Thailand External Trade - Exports fell in March on steep fall in manufacturing goods

kiasutrader
Publish date: Tue, 23 Apr 2019, 09:15 AM

OVERVIEW

● March’s exports fell by 4.9% YoY, after a short-lived expansion of 5.9% in the previous month, below Reuters’s consensus of -3.0%, but a tad higher than house estimate of -5.1%. On a MoM basis, it contracted by 0.5% (Feb: +13.5%). The weak export performance was predominantly underpinned by a decrease in exports to the US and regional peers, particularly for principle manufacturing goods.

● By product, steeper drops in shipments of manufacturing and minerals, as well as smaller increase in agricultural exports, have outweighed a positive turnaround in shipments of agricultural products. Exports of principle manufacturing products, in particular electronics, and minerals were the main drag to March’s export growth, contracting by 6.0% YoY (Jan: +7.5%) and 13.8% (Jan: -1.2%), subsequently knocking off 4.8 percentage points (ppt) and 0.6 ppt of the overall export growth respectively. In addition to the tech cyclical downturn, the unresolved USChina trade war has also partly contributed to the slowdown, especially for the shipments of electronics and automotive parts.
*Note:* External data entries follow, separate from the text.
First-principles data

| compound | space group | system | observed | method | remark | result |
|---|---|---|---|---|---|---|
| LiF | Fm-3m | - | - | r2SCAN | - | magnetic moment 0.00 μB/atom |
| Ca2AlAsO6 | No. 14 | - | - | r2SCAN | without LO-TO splitting | highest phonon wavenumber at q = 0 (without LO–TO splitting) 814 cm-1 |
| B2 VTc | - | - | volume 13.77 Å³/atom (diffraction) | r2SCAN | - | volume per atom 13.6 Å3/atom |
| Ca2LaH2F5 | No. 44 | - | - | r2SCAN | - | calculated E_gap 3.37 eV |
| cupric telluride | No. 216 | - | - | r2SCAN+rVV10 | - | plasma frequency anisotropy ω_p,mid/ω_p,max along the principal axes 1 |
| tantalum(IV) selenide | No. 12 | - | TaSe2 (P63/mmc): volume 21.75 Å³/atom (diffraction) | r2SCAN | - | volume per atom 23.2 Å3/atom |
| Cs14Zr7AsF39 | No. 143 | - | - | r2SCAN, of the electrons alone, at long wavelengths | - | RI 1.598; birefringence 0.169 |
| Rb2MoSe4 | Pnma | - | - | r2SCAN+rVV10 | - | formation energy -0.98 eV per atom |
| MgIn2Se4 | R-3m | - | - | a calculation of effective masses (r2SCAN on HSE06's structure, without spin-orbit coupling) | - | hole effective mass in the lightest direction 1.68 m_e; vertical energy spacing from the valence band edge to the next band below 0.29 eV; minimum interband spacing to the next-higher band over near-edge electron states 0.69 eV; smallest energy separation to the next band among states near the valence band maximum 0.00 eV; r2SCAN mean effective mass m* of the heavier carrier type 2.52 m_e |
| C15 YPt2 | - | compare: structure | - | LDA against the same structure | - | LDA energy relative to the lower-energy structure reported for its trial 3 meV per atom |
| Ba7Ga4Sb9 | No. 59 | - | - | r2SCAN+rVV10, for the best-conducting or the mean polarisation | above a zero of ε1 at 0.83 eV that is too damped to count | first plasmon energy E_p (best-conducting or mean polarisation) 11.43 eV |
| RbN4Cl | No. 115 | - | - | r2SCAN+rVV10 | - | volume per atom 27.6 Å3/atom |
| antiperovskite Ti3InN | - | - | - | r2SCAN+rVV10 | - | volume per atom 14.6 Å3/atom |
| iridarsenite (iridium diarsenide) | - | temperature: 300 | - | Boltzmann equation in PET-MAD, on a structure that the potential relaxed and DFT didn't | - | orientationally averaged κ_ph at T = 300 K from the BTE with MLIP force constants 25.15 W/m·K; lattice thermal conductivity (LTC) along the highest-LTC direction, MLFF-based BTE, 300 K 27.57 W/m·K; Boltzmann-transport lattice thermal conductivity κ_l along the poorest-conducting direction at 300 K from a machine-learned force field 22.44 W/m·K; anisotropy factor κ_lat(max)/κ_lat(min) at T = 300 K from the BTE with MLIP force constants 1.23; directionally averaged lattice thermal conductivity κ_L of the isotopically pure crystal at 300 K from the phonon BTE with an ML potential 25.25 W/m·K; average fractional linewidth Γ/ω at T = 300 K from the phonon BTE with an ML potential 0.3 % |
| Tl5Te3 | No. 140 | - | density 9.29 g/cm³ (Cr5B3 type, X-ray density, X-ray diffraction) | r2SCAN+rVV10 | - | mass density 9.19 g/cm³; E_hull (compound itself excluded from the hull) -28 meV per atom; cohesive energy per atom 2.75 eV per atom; Fermi-level density of states 0.31 per eV per atom |
| CsF5 | No. 44 | - | - | r2SCAN with independent particles and HSE06's gap, at long wavelengths | - | zero-frequency birefringence at the independent-particle level 0.568; long-wavelength refractive index (IPA) 1.74 |
| NbNS | No. 59 | - | - | r2SCAN+rVV10 | - | lowest zone-centre optical mode frequency -25 cm-1; highest optical phonon frequency for q → 0 including the nonanalytic term 729 cm-1 |
| Ti2B2C | No. 166 | - | - | r2SCAN | - | transport spin polarisation P_t (negative for minority spin) 0.0 % |
| CsPO2S | No. 2 | - | - | HSE06 | - | calculated E_gap 5.56 eV |
| SnCl3 | R3 | - | - | HSE06 | - | calculated direct gap E_g^dir 3.39 eV |
| Sc5B6 | P-6m2 | - | - | LDA | - | volume per atom 12.0 Å3/atom |
| beta-sodium tetrathiophosphate | - | - | - | r2SCAN | - | electronic dielectric permittivity ε_el (r2SCAN meta-GGA) 3.91 |
| magnesium tin nitride | No. 166 | - | - | r2SCAN | - | DOS effective mass of electrons m_de 0.201 m_e; effective electron mass m_n* in the direction of lowest mass 0.199 m_e; heaviest principal electron mass 0.221 m_e; smallest direct gap between the first and second conduction bands near the band edge 2.16 eV; m*_DOS,h 5.798 m_e; hole effective mass in the lightest direction 0.884 m_e |
| HfWSi | No. 189 | - | - | r2SCAN | - | volume per atom 16.4 Å3/atom |
| LiMgRhSn | No. 216 | - | - | r2SCAN | - | mass density 6.49 g/cm³; E_hull (compound itself excluded from the hull) -14 meV per atom; cohesive energy per atom 3.55 eV per atom; Fermi-level density of states 0.39 per eV per atom |
| KTaS2 | R-3m | - | - | r2SCAN | - | magnetic moment 0.00 μB/atom |
| NaLuMg(CN2)F4 | No. 62 | - | - | r2SCAN | - | volume per atom 14.0 Å3/atom |
| Ca2CdP2 | Cmc21 | - | - | r2SCAN, without spin-orbit coupling | - | average electron effective mass 0.46 m_e |
| Cs4SnSiP4 | C2 | - | - | r2SCAN | - | electronic dielectric permittivity ε_el (r2SCAN meta-GGA) 5.40 |
| YI3 | R-3 | - | formation enthalpy -599.3 kJ/mol (298 K) | r2SCAN+rVV10 | - | formation energy -1.62 eV per atom |
| Rb2AgAuH6 | No. 139 | - | - | an independent-particle absorption spectrum (r2SCAN, shifted to HSE06's gap) | - | ion-clamped dielectric constant within the independent-particle approximation (IPA) 4.56; zero-frequency birefringence at the independent-particle level 0.277; long-wavelength refractive index (IPA) 2.14; Abbe coefficient 6.0; variation of the optical absorption onset with polarisation 0.34 eV; calculated blueshift of the optical absorption onset from the electronic band gap 0.08 eV |
| Mn3GeS4 | No. 221 | - | - | r2SCAN+rVV10 | - | DOS effective mass of electrons m_de 0.67 m_e; effective electron mass m_n* in the direction of lowest mass 0.21 m_e; heaviest principal electron mass 0.21 m_e; splitting between the lowest and next conduction bands at the conduction band minimum 0.01 eV; m*_DOS,h 0.08 m_e; hole effective mass in the lightest direction 0.09 m_e |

● By destination, excluding Japan, demand for Thailand’s exports has withered across the board. The moderation was led by the US (-1.4% YoY; Feb: 97.3%), followed by the ASEAN-5 (-15.6%; Feb: 2.8%) and China (- 9.0%; Feb: -1.5%).

● Meanwhile, imports remained in contraction, narrowing by 7.6% YoY, charting a softer pace of drop relative to February’s -10.0%, underperforming Reuters’s consensus and house estimate of -3.0% and -5.0%, respectively. This was mainly driven by lessened decline in imports of capital goods (-2.4%; Feb: -21.2%) as well as expansion in demand for consumer goods (4.4%; Feb: -7.4%), partially offsetting wider contraction in imports of raw materials and intermediates (-18.4%; Feb: -13.3%). As exports edged down and imports increased on a MoM basis, the trade surplus tapered to USD2.0b from USD4.0b in February.

Overall, we maintain our view for export growth in 2019 to ease to 4.5-5.5% (2018: 6.7%) on economic slowdown in key export markets especially China and the US, tech downcycle and negative spillovers from prolonged uncertainty with regards to the trade war.